NTEU President Says IRS Report On Lower Collection Activity Emphasizes Need For Adequate And Stable Funding

Press Release February 15, 2001

Washington, D.C.-A sharp decline in enforcement actions by the Internal Revenue Service over the past year, including audits of tax returns, is "very strong evidence" of the need for Congress to provide the IRS with the additional funds it needs to meet its varied and critical responsibilities to the nation's taxpayers, including not just enforcement of the tax laws but high-quality customer service and taxpayer education and assistance, the head of the National Treasury Employees Union (NTEU) said today.

NTEU President Colleen M. Kelley made the comment in response to an IRS report showing that the audit rate of individual returns in fiscal 2000 fell to 0.49 percent from 0.89 percent the previous year. The liens, levies and other tax collection actions taken by the agency over the past year have fallen by [xx] percent. "There is simply no way for this critical agency to perform effectively the vital functions assigned to by Congress without adequate and stable funding, particularly as the IRS continues to undergo the most far-reaching modernization of a government agency in our nation's history."

Apart from generating large amounts of needed revenue, the NTEU president said, successful IRS collection efforts have the additional benefit of helping "assure the vast majority of Americans who voluntarily and properly meet their tax obligations under the law that those who do not will be made to pay their fair share" of the nation's expenses.

Kelley said that one of the key problems generated by lack of funding to hire sufficient staff is that during the tax-filing season, IRS collection employees often are shifted in large numbers to customer service functions.
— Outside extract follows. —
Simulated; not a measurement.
{"material": "amorphous Zn₅₄Ge₃₀W₁₆ oxide", "nominal_atomic_percent": {"Ge": 11.45, "O": 61.83, "W": 6.11, "Zn": 20.61}, "how_its_cells_were_made": "The learned potential PET-MAD-S 1.6 cooled 6 melts of about 99 atoms (starting temperature 3000 to 3600 K) at 66 to 79 K/ps, with its pressure corrected to DFT's, to 45% of their starting temperature, and then to 300 K in a few ps. VASP, in r²SCAN+rVV10 without spin, then relaxed each glass's atoms and volume at 0 K. Springs kept the hot anions from pairing. So fast a quench leaves more disorder than a real glass has, and the composition may really crystallise or unmix.", "cell": "Number 1 of 6. One cell's values scatter about the glass's.", "atoms_in_the_cell": {"Ge": 12, "O": 63, "W": 6, "Zn": 21}, "structure": {"method": "A learned potential's quench, last relaxed in r²SCAN+rVV10 by our DFT code.", "cubic_cell_side_angstrom": 11.094, "positions_angstrom": {"Ge": [[4.2, 10.2, 0.06], [8.69, 3.9, 3.99], [8.29, 3.34, 9.76], [7.65, 9.2, 4.34], [5.67, 11.01, 8.43], [8.06, 9.44, 7.22], [9.48, 2.51, 6.6], [9.33, 6.78, 8.11], [6.54, 6.38, 3.99], [11.03, 7.03, 10.89], [5.17, 5.5, 1.5], [7.11, 5.04, 6.51]], "O": [[2.65, 7.89, 7.23], [2.66, 0.47, 6.37], [10.97, 1.61, 6.96], [8.66, 5.46, 7.2], [9.95, 3.75, 5.39], [1.46, 7.74, 10.25], [3.66, 6.11, 0.96], [0.7, 5.73, 0.76], [9.83, 6.31, 9.75], [10.33, 4.33, 3.05], [4.99, 10.08, 1.63], [9.38, 11.06, 1.32], [7.51, 4.94, 9.92], [6.91, 2.28, 9.88], [9.53, 3.17, 10.97], [8.71, 8.44, 5.56], [5.23, 1.16, 4.3], [2.52, 10.57, 0.04], [1.91, 3.15, 10.39], [0.27, 9.3, 2.18], [5.62, 1.17, 7.25], [5.61, 3.95, 0.82], [7.74, 9.03, 0.59], [1.27, 2.79, 4.63], [10.78, 7.34, 7.36], [3.84, 5.59, 9.4], [6.48, 1.37, 1.21], [8.09, 5.62, 3.51], [1.39, 5.14, 5.99], [1.97, 4.91, 3.24], [9.66, 10.22, 7.27], [5.07, 0.34, 10.08], [4.39, 9.87, 7.93], [4.61, 8.59, 10.61], [0.27, 0.49, 10.12], [6.87, 9.92, 5.92], [1.31, 5.18, 8.78], [10.61, 0.37, 3.9], [2.28, 11.09, 3.23], [1.42, 10.07, 8.07], [10.41, 8.87, 10.86], [7.38, 3.8, 5.31], [9.04, 8.63, 3.0], [8.2, 2.64, 2.95], [5.24, 5.49, 3.25], [9.59, 7.04, 1.08], [0.6, 9.25, 5.04], [2.86, 3.2, 7.54], [4.5, 3.15, 9.58], [8.54, 1.29, 5.78], [3.19, 9.46, 5.16], [3.84, 1.76, 0.75], [6.4, 6.44, 5.71], [6.43, 6.59, 0.95], [7.24, 10.35, 8.57], [0.57, 2.13, 1.43], [8.93, 2.99, 8.17], [10.97, 6.39, 4.33], [2.44, 8.03, 2.97], [5.89, 4.44, 7.57], [8.07, 7.96, 8.23], [7.52, 10.73, 3.51], [6.49, 8.08, 3.51]], "W": [[2.67, 4.1, 9.14], [2.84, 9.66, 6.97], [0.73, 4.59, 4.45], [1.49, 9.45, 3.47], [5.42, 2.23, 0.1], [9.34, 9.27, 1.27]], "Zn": [[5.66, 4.91, 9.45], [2.08, 6.38, 2.02], [4.88, 2.81, 7.62], [10.23, 10.98, 5.63], [1.68, 2.09, 6.41], [5.97, 8.46, 1.22], [8.14, 6.26, 0.06], [11.02, 3.96, 1.14], [6.67, 0.91, 5.52], [10.87, 0.19, 8.35], [1.1, 9.71, 10.11], [0.87, 1.51, 3.2], [3.67, 0.32, 4.71], [9.75, 6.56, 2.91], [10.52, 7.79, 5.52], [8.95, 0.95, 3.19], [1.91, 1.35, 0.19], [1.42, 6.5, 7.39], [10.2, 1.38, 0.25], [3.31, 7.2, 10.38], [5.84, 0.35, 2.72]]}}, "density": {"method": "The volume that VASP's r²SCAN+rVV10 gave after the learned potential's quench.", "known_error": "It was 4% from the measured density (root mean square) in 45 oxide glasses and dense films.", "g_per_cm3": 5.3}, "thermal_conductivity": {"method": "Calculated by the harmonic theory of Allen and Feldman, in r²SCAN+rVV10 without spin, by our plane-wave PAW DFT code. That relaxed the cell's atoms again at its volume, to 0.003 eV/Å, and found its force constants by perturbation theory, at 500 eV and Γ. They were interpolated to 4×4×4 wavevectors, with the long-ranged forces of the Born charges. A mode's diffusivity sums its couplings to the others by the heat flux, and we gave that sum's delta function a Gaussian's standard deviation of 0.98 meV, which is four spacings of the lower half of the modes. The modes have Bose–Einstein statistics, and the structure is frozen at every temperature. Anharmonicity, the long free paths of sound waves, any electrons' heat and a film's interfaces are left out.", "known_error": "It usually reads low, and it failed its check on films. For about 55 bulk oxide glasses at room temperature, it gave a median 0.8 of the measured value, and 0.65 to 1.1 for eight in ten. About a quarter of those were measured as diffusivities, which we multiplied by our own heat capacities. For 19 oxide and nitride films the median was 0.8 too, but that range was 0.5 to 1.6, and it predicted the changes between one laboratory's films no better than assuming none. In–Zn and In–Ga–Zn oxides read 0.45 to 0.75, and no oxide of Hf or Zr could be checked. Other temperatures are nearly unchecked, and the cold values can be much lower still, as Si₃N₄'s was at 100 K.", "at_300_k_w_per_m_k": 0.561, "along_x_y_and_z_at_300_k_w_per_m_k": [0.51, 0.61, 0.563], "by_temperature_w_per_m_k": {"100 K": 0.342, "150 K": 0.434, "200 K": 0.492, "250 K": 0.532, "300 K": 0.561, "400 K": 0.597, "500 K": 0.618, "600 K": 0.632}}, "dielectric_response": {"method": "Perturbation theory in r²SCAN+rVV10 by our DFT code, on a shifted 2×2×2 mesh, with the ions' part from the harmonic modes at Γ. One soft mode can dominate that part in a cell.", "known_error": "These weren't themselves checked against measurements. In 356 oxide cells both constants were a median 2% above those of a method in VASP, whose static constant erred by about 25% against measured oxides. That one was 1.6 to 1.8 times too high for five of nine films with much La or Zr, and only 0.4 to 0.6 of the four highest measured constants, those of Nb₂O₅, SrTa₂O₆, LaLuO₃ and a bismuth borate.", "electronic_dielectric_constant": 3.51, "static_dielectric_constant": 11.0, "mean_born_charges_e": {"Ge": 3.49, "O": -1.9, "W": 5.37, "Zn": 2.16}}, "run_times": ["r²SCAN+rVV10 relaxation, perturbation theory with a field and Allen–Feldman sums in our DFT code (102 atoms): 627 s on 16 vCPUs (AMD EPYC)."]}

This has been particularly true over the past two years in light of the growing effort to improve IRS customer service and taxpayer education.

In congressional testimony on this issue last year, Kelley noted that the number of Revenue Agents had declined by 17 percent since 1995-a year when Congress provided several billion dollars for targeted collection enforcement actions-and that further cuts in this key category of agency employee were likely.

In the wake of today's IRS announcement, Kelley noted that a section of the 1998 restructuring law mandating termination of IRS employment for workers found to have engaged in any one of 10 specific acts-collectively known as the "ten deadly sins"-has played a role in declining collections, even though not a single one of the more than 800 allegations against employees brought under the law has been found to warrant the loss of an employee's job.

"Section 1203(b) of the 1998 law clearly has had a chilling effect on collections," Kelley said, "and it has forced employees to perform their jobs in an atmosphere that contains an unwarranted and unfair degree of anxiety. This part of the law needs to be repealed, or at least substantially revised", she said, adding that NTEU has made that one of its legislative priorities in the 107th Congress.

Everyone supports improved customer service and taxpayer education, Kelley said, particularly IRS employees, but she noted that an emphasis in this key area "should not come at the expense of collecting taxes." The nation "can afford to fund the IRS" in a way that allows it to do the job its employees are dedicated to doing," she said, including modernizing the agency's technology and processes and dedicating more resources to employee training and career development.